**EXERCISE SET**
A) List every name that is followed by an equals sign in the dmesg message quoted in the DIMM problem post, along with its value.
B) According to the DIMM problem post, what do all of the ce_count files under csrow[0-7] show?

[CentOS] DIMM problem

Wed Apr 24 17:34:37 UTC 2013
m.roth at 5-cent.us <m.roth at 5-cent.us>

Hey, folks,

   I've got an HP Proliant DL580 G5 throwing ECC errors. This is annoying,
since a) it's all new as of a few months ago, and b) it's *fully*
populated. The two things I need to figure out are a) *which* DIMM it
is, and b) is it mirrored; if so, which *other* DIMM needs to come out
until we get replacements from the OEM.

Here's one of many, all identical, from dmesg:
EDAC MC0: CE row 12, channel 1, label "": Corrected error (Branch=0,
Channel 1),  DRAM-Bank=2 RD RAS=8218 CAS=500, CE Err=0x10000,
Syndrome=0x6cad8e02(Correctable Patrol Data ECC))

I see the Bank=2, so I assume that's the first riser board on the left;
but I can't identify which of the four (?) DIMMs on it is the problem.

I've been googling, and skimming useless manuals, and have just been
trying to look under /sys/devices/system/edac/mc/mc0/. I see ce_count
there showing thousands; but all of the ce_count files under csrow[0-7]
show zero.

Clues, anyone?

         mark

**ENTRIES SUPPLIED**
# Simulated properties of NaInAgHgO2, polymorph F1 (part 1 of 2)

The nominal charges in NaInAgHgO2 are Na +1, In +1, Ag +1, Hg +1 and O -2. A structure search gave the polymorphs and their orderings their names. “The learned potential” is the interatomic potential of that search. PET-MAD and PET-OMat are open learned potentials, and are named wherever they're used. Our DFT code, like VASP, is a plane-wave DFT code. These logs supplement a report on the compound, whose other calculations supply the inputs that aren't derived here.

F1-1, one ordering of polymorph F1, as partly relaxed in r²SCAN+rVV10 with no U, in fractional coordinates:
Cm; a 16.793, b 3.232, c 21.442, α 90.0, β 106.9, γ 90.0
Na 2a 0.790 0.500 0.007
Na 2a 0.101 0.500 0.264
Na 2a 0.955 0.000 0.009
Na 2a 0.781 0.500 0.264
Na 2a 0.622 0.000 0.007
Na 2a 0.981 0.000 0.752
In 2a 0.782 0.000 0.137
In 2a 0.295 0.500 0.874
In 2a 0.949 0.500 0.142
In 2a 0.963 0.500 0.879
In 2a 0.615 0.500 0.137
In 2a 0.129 0.000 0.876
Ag 2a 0.229 0.000 0.504
Ag 2a 0.298 0.500 0.724
Ag 2a 0.881 0.000 0.528
Ag 2a 0.155 0.000 0.711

**ANSWERS IN ORDER**
A)
- Branch: 0
- DRAM-Bank: 2
- RAS: 8218
- CAS: 500
- CE Err: 0x10000
- Syndrome: 0x6cad8e02

B) Zero.